Thanks Joey.
Since I am new to Python and Scrapy, if I run:
d:\python27\scripts\scrapy startproject ui5
Which files do I have to create (and in which directory to add the code you
supplied) and which files do I have to modify (i.e. settings.py) to have it
automatically call this at the outset.
I hope that is not too much to ask.
Thanks,
David
On Thursday, May 14, 2015 at 10:13:09 AM UTC-4, Joey Espinosa wrote:
>
> David,
>
> I've written middleware to intercept a JS-specific request before it is
> processed. I haven't used WaitFor.js, so I can't help you there, but I can
> help get you started with PhantomJS.
>
> class JSMiddleware(BaseMiddleware):
> def process_request(self, request, spider):
> if request.meta.get('js'): # you probably want a conditional
> trigger
> driver = webdriver.PhantomJS()
> driver.get(request.url)
> body = driver.page_source
> return HtmlResponse(driver.current_url, body=body,
> encoding='utf-8', request=request)
> return
>
> That's the simplest approach. You may want to end up adding options to the
> webdriver.PhantomJS() call, such as desired_capabilities including SSL
> processing options or a user agent string. You may also want to wrap the
> driver.get() call in a try/except block. Additionally, you should do
> something with the cookies that come back from PhantomJS using
> driver.get_cookies().

▬▬▬

**TO DO:** In the forum thread above, what does Joey suggest wrapping the driver.get() call in?

**SOURCE DATA:**
▬▬▬

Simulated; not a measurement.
{"formula": "BaLaSe2", "space_group": "R-3m", "property": "orbital make-up of the electronic states", "method": {"name": "r²SCAN+rVV10, with Löwdin's projections of the states", "program": "our DFT code", "known_error": "In our tests on 61 crystals, our DFT code and VASP agreed within 0.05 eV on a centre and 1 point on a share nine times in ten, but another choice of orbitals often changes a share by 10 to 60% of itself, and typically moves a centre by 0.1 eV, or by 0.3 for an early metal's d and 0.7 for a metal's p."}, "notes": ["Our DFT code projects the states on free atoms' orbitals, made orthogonal by Löwdin's method, and our own script averages over energy, so counts and shares are approximate.", "A shell's centre is the mean energy of the middle 80% of its filled states, over all its element's atoms, and its marks are the means around their 10% and 90% points. Its count includes its share of the bonds, so a formally empty shell has one too.", "Energies are from the Fermi level, and states are counted down to −12 eV, or −17 for Ba 5p, La 5d and Se 4p. A shell may have gaps between its marks, so its centre is a mean and needn't be a level. Weight in a distant band can pull a mark far out, and the centre too.", "Densities of states are of both spins, and are converged to about 5%, except beside narrow peaks and in dips. Those at the Fermi level are averaged over about 0.1 eV, so beside a steep edge they take in its tail.", "The rest of the states lies in shells that aren't named, such as most elements' outer s, or in no orbital, as between the atoms. Most metals' empty p shells aren't projected on, so their neighbours' counts and shares take in part of that weight.", "The empty d shell of Ba is projected on for the shares, and not for the counts.", "The d shells of Ba and La are wide enough to take in part of the neighbours' states, so their weight in the filled states and at the Fermi level can be too high.", "The f shell of La is empty in the free atom, so its count is mixed in from other states, and its weight in the filled states and at the Fermi level depends much on the projection.", "These states are calculated without spin–orbit coupling, which would split Ba 5p and Se 4p."], "values": {"filled_shells": {"Ba 5p": {"electrons_per_atom": 6.0, "centre_eV": -14.36, "lower_mark_eV": -15.1, "upper_mark_eV": -13.3}, "La 5d": {"electrons_per_atom": 2.1, "centre_eV": null, "lower_mark_eV": null, "upper_mark_eV": -0.2}, "La 4f": {"electrons_per_atom": 0.2, "centre_eV": -2.81, "lower_mark_eV": -4.3, "upper_mark_eV": -0.1}, "Se 4p": {"electrons_per_atom": 4.9, "centre_eV": -4.06, "lower_mark_eV": -4.9, "upper_mark_eV": -3.4}}, "states_at_the_fermi_level_per_eV_per_atom": 0.44, "mean_states_per_eV_per_atom_in_ranges_from_the_fermi_level": {"−1.5 to 0 eV": 0.17, "−0.3 to 0 eV": 0.38, "0 to 0.3 eV": 0.48, "0 to 1.5 eV": 2.03}, "shares_at_the_fermi_level_percent": {"La 5d": 51, "Ba 5d": 29, "La 4f": 9, "Se 4p": 6, "the rest": 5}, "states_at_the_fermi_level_per_eV_per_atom_of_its_element": {"Ba 5d": 0.51, "La 5d": 0.89, "La 4f": 0.16, "Se 4p": 0.053}}, "structure": {"cell": {"a": 4.424, "c": 22.251}, "sites": [["Ba", "3a", 0, 0, 0], ["La", "3b", 0, 0, 0.5], ["Se", "6c", 0, 0, 0.2428]], "relaxed_in": "r²SCAN+rVV10", "starting_structure": "a calculated one from the Alexandria database"}, "ground_state": {"method": "r²SCAN+rVV10", "program": "our DFT code", "energy_above_hull_meV_per_atom": 28, "magnetic_order": "none"}, "notes_on_the_results": {"notes": ["Part of La 5d lies far down, among the s bands, which pull its lower mark down to −10.4 eV, and can pull its centre too, which comes out at −3.59 eV, so neither is given as a value.", "Within 1.5 eV of the Fermi level the density of states, per eV and atom and averaged over about 0.1 eV, is highest (6.99) at +1.40 eV. Unaveraged, it is under 0.002, as in a gap or a very light band, from about −3.07 to −1.12 eV."]}, "run_times": {"this_property": ["Our DFT code, r²SCAN+rVV10 single point with density of states, 2 runs (4 atoms, 10×10×10 k-mesh, 17×17×17 k-mesh for the density of states): 17 to 19 s each on 16 vCPUs (AMD EPYC).", "Of these, the runs added for the analysis of the shells (methods run: r²SCAN+rVV10) used 5.1 vCPU-minutes.", "Of these, the runs added for the analysis of the Fermi level (methods run: r²SCAN+rVV10) used 4.5 vCPU-minutes.", "A calculation may also rest on runs that weren't added for it."]}}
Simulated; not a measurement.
{"formula": "SrSnO2", "space_group": "Pmmn", "property": "phonon spectrum", "method": {"name": "harmonic phonons by finite displacements in r²SCAN+rVV10", "program": "Our DFT code for the forces and phonopy 4.13 for the interpolation, with our own scripts for the force constants and sums", "known_error": "In our tests of r²SCAN, 11 of 136 crystals with a measured structure had an imaginary mode, and in 7 crystals whose lowest mode was at 20i to 73i cm⁻¹, VASP's lay within 9 cm⁻¹ of it."}, "notes": ["The LO–TO splitting is from Born charges and ε∞ found by perturbation theory in our DFT code with r²SCAN.", "The optical frequencies at Γ are without the shift of the longitudinal modes.", "The zone's boundary is listed only where a wave doubles the cell.", "The dispersion's lines are in the reciprocal axes of the conventional cell, and run from Γ up to the wave that doubles the primitive cell. A point with * is interpolated, which is least sure for the lowest branches, and can make a real mode imaginary. At ζ = 0 the longitudinal modes have their shift for that direction. On a superlattice under 10 Å across, a low mode with * can be off by half or more, as one was in our test of HfVGe. Here the interpolation may well make the lowest modes too soft.", "A negative frequency is an imaginary one.", "Wavevectors q are in the reciprocal axes of the conventional cell.", "The values leave out spin–orbit coupling.", "The remaining notes are on the crystal's structure and ground state.", "The gap in r²SCAN+rVV10 is typically 20 to 30% too narrow, by our tests."], "caution": "Some of these results are doubtful; see the notes after them.", "values": {"has_imaginary_modes": null, "highest_frequency_cm-1": 700, "optical_frequencies_at_gamma_cm-1": [46, 50, 69, 101, 115, 136, 146, 182, 183, 212, 212, 225, 243, 250, 252, 348, 361, 562, 592, 659, 691], "highest_longitudinal_frequency_at_gamma_cm-1": 700, "frequencies_at_zone_boundary_cm-1": {"q = (0, 0, 1/2)": [-9, 27, 30, 49, 49, 67, 106, 114, 121, 144, 193, 194, 208, 212, 229, 244, 248, 254, 363, 408, 567, 587, 692, 699], "q = (0, 1/2, 1/2)": [36, 36, 55, 55, 58, 58, 110, 110, 134, 134, 193, 193, 234, 234, 250, 250, 251, 251, 346, 346, 631, 631, 666, 666], "q = (1/2, 1/2, 0)": [41, 41, 66, 66, 74, 74, 133, 133, 150, 150, 196, 196, 231, 231, 290, 290, 292, 292, 355, 355, 594, 594, 640, 640], "q = (1/2, 0, 1/2)": [41, 41, 80, 80, 86, 86, 132, 132, 138, 138, 195, 195, 203, 203, 264, 264, 306, 306, 371, 371, 586, 586, 643, 643], "q = (0, 1/2, 0)": [42, 42, 55, 55, 57, 57, 104, 104, 136, 136, 187, 187, 237, 237, 247, 247, 248, 248, 348, 348, 647, 647, 659, 659], "q = (1/2, 1/2, 1/2)": [43, 43, 75, 75, 76, 76, 130, 130, 148, 148, 195, 195, 236, 236, 287, 287, 289, 289, 356, 356, 594, 594, 640, 640], "q = (1/2, 0, 0)": [47, 47, 66, 66, 84, 84, 132, 132, 143, 143, 195, 195, 201, 201, 265, 265, 304, 304, 372, 372, 586, 586, 643, 643]}, "dispersion_cm-1": {"(ζ, 0, 0)": {"ζ = 0": [0, 0, 0, 46, 50, 69, 101, 115, 136, 146, 182, 183, 212, 212, 225, 243, 252, 291, 349, 361, 562, 592, 659, 691], "ζ = 1/24*": [-2, 8, 15, 46, 53, 69, 104, 115, 136, 146, 181, 183, 211, 213, 225, 244, 253, 292, 349, 361, 562, 592, 659, 690], "ζ = 1/8*": [10, 25, 32, 47, 70, 77, 112, 123, 134, 146, 177, 178, 209, 220, 222, 249, 262, 294, 350, 362, 565, 592, 655, 683], "ζ = 1/4*": [32, 39, 48, 51, 74, 93, 128, 130, 150, 152, 166, 176, 204, 213, 238, 259, 282, 299, 355, 366, 571, 591, 646, 667], "ζ = 3/8*": [44, 48, 51, 73, 80, 81, 127, 139, 148, 149, 178, 193, 201, 205, 255, 266, 298, 304, 364, 372, 579, 590, 641, 652], "ζ = 1/2": [47, 47, 66, 66, 84, 84, 132, 132, 143, 143, 195, 195, 201, 201, 265, 265, 304, 304, 372, 372, 586, 586, 643, 643]}, "(0, ζ, 0)": {"ζ = 0": [0, 0, 0, 46, 50, 69, 101, 115, 136, 146, 182, 183, 212, 225, 243, 244, 250, 252, 349, 361, 592, 655, 659, 691], "ζ = 1/8*": [10, 10, 36, 46, 50, 74, 97, 111, 129, 155, 176, 187, 215, 229, 243, 245, 250, 251, 348, 360, 597, 655, 659, 688], "ζ = 1/4*": [21, 24, 46, 51, 63, 85, 85, 105, 121, 165, 168, 189, 222, 237, 244, 247, 247, 250, 346, 357, 611, 654, 659, 681], "ζ = 3/8*": [32, 40, 45, 52, 67, 70, 95, 111, 118, 152, 179, 190, 230, 242, 244, 246, 248, 249, 345, 352, 629, 653, 658, 669], "ζ = 1/2": [42, 42, 55, 55, 57, 57, 104, 104, 136, 136, 187, 187, 237, 237, 247, 247, 248, 248, 348, 348, 647, 647, 659, 659]}, "(0, 0, ζ)": {"ζ = 0": [0, 0, 0, 46, 50, 69, 101, 115, 136, 146, 183, 201, 212, 212, 225, 243, 250, 252, 361, 412, 562, 592, 691, 700], "ζ = 1/8*": [-3, 10, 18, 44, 50, 68, 102, 116, 132, 145, 185, 200, 211, 212, 226, 243, 250, 252, 361, 411, 563, 591, 691, 700], "ζ = 1/4*": [-6, 19, 33, 39, 49, 68, 104, 119, 125, 144, 189, 197, 210, 212, 227, 243, 249, 253, 362, 410, 564, 589, 691, 699], "ζ = 3/8*": [-8, 25, 33, 45, 49, 67, 105, 117, 121, 144, 192, 195, 209, 212, 228, 244, 248, 254, 363, 408, 566, 588, 691, 699], "ζ = 1/2": [-9, 27, 30, 49, 49, 67, 106, 114, 121, 144, 193, 194, 208, 212, 229, 244, 248, 254, 363, 408, 567, 587, 692, 699]}}, "density_of_states": {"bin_width_cm-1": 40, "percent_of_modes": [4, 16, 9, 12, 9, 9, 11, 5, 5, 4, 0, 0, 0, 0, 5, 4, 7, 1], "percent_imaginary": "<0.1"}, "mean_frequency_cm-1": null, "zero_point_energy_meV_per_atom": null, "vibrational_entropy_J_per_K_mol_atoms": null, "isochoric_heat_capacity_J_per_K_mol_atoms": null}, "structure": {"origin_choice": 2, "cell": {"a": 3.695, "b": 6.104, "c": 7.275}, "sites": [["Sr", "2a", 0.25, 0.25, 0.1135], ["Sn", "2a", 0.25, 0.25, 0.6348], ["O", "4e", 0.25, 0.0142, 0.8195]], "relaxed_in": "r²SCAN+rVV10", "starting_structure": "a calculated one from the Alexandria database"}, "ground_state": {"method": "r²SCAN+rVV10", "program": "our DFT code", "energy_above_hull_meV_per_atom": 187, "magnetic_order": "none"}, "notes_on_the_results": {"notes": ["The force constants are from frozen waves at 8 distinct wavevectors, on a superlattice that is at least 7 Å across. One more wave was calculated, where the interpolation was imaginary.", "It isn't settled whether any mode is imaginary. The lowest calculated mode is 9i cm⁻¹ at q = (0, 0, 1/2). That mode's stiffness is within the calculation's noise of zero. It has 69% of its kinetic energy on Sr and 26% on O, and moves the atoms mostly along a.", "The sums over the modes don't count as values, since they need every mode to be real, which is in doubt. With every imaginary mode taken as a real one of the same size, the sums over the zone give a mean frequency of 250 cm⁻¹, a zero-point energy of 46.4 meV per atom, and at 298 K an entropy of 30.5 and a heat capacity of 21.3 J/(K·mol of atoms). The lowest gap in the spectrum runs from 306 to 345 cm⁻¹."]}, "run_times": {"this_property": ["Our DFT code, r²SCAN+rVV10 single point, 2 runs (8 atoms): 11 s (144 k-points) and 14 s (192 k-points) on 4 vCPUs (AMD EPYC).", "Our DFT code, r²SCAN+rVV10 single point, 44 runs: from 7 s (8 atoms, 192 k-points) to 29 s (24 atoms, 48 k-points) on 16 vCPUs (AMD EPYC), summing to 12 min.", "Our DFT code, r²SCAN DFPT permittivity and Born charges with their ground state (8 atoms, 144 k-points, further k-points of its own for the field's response): 2.4 min on 4 vCPUs (Intel Xeon Platinum 8488C).", "phonopy, phonon spectrum and thermal properties from given force constants (8 atoms): 2 s on 4 vCPUs (Intel Xeon).", "phonopy, phonon density of states from given force constants (8 atoms): 1 s on 4 vCPUs (Intel Xeon).", "phonopy, phonon dispersion from given force constants (8 atoms): 1 s on 4 vCPUs (Intel Xeon).", "Together these used 3.4 vCPU-hours."]}}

▬▬▬

**SOLUTION:** Joey suggests wrapping it in a try/except block.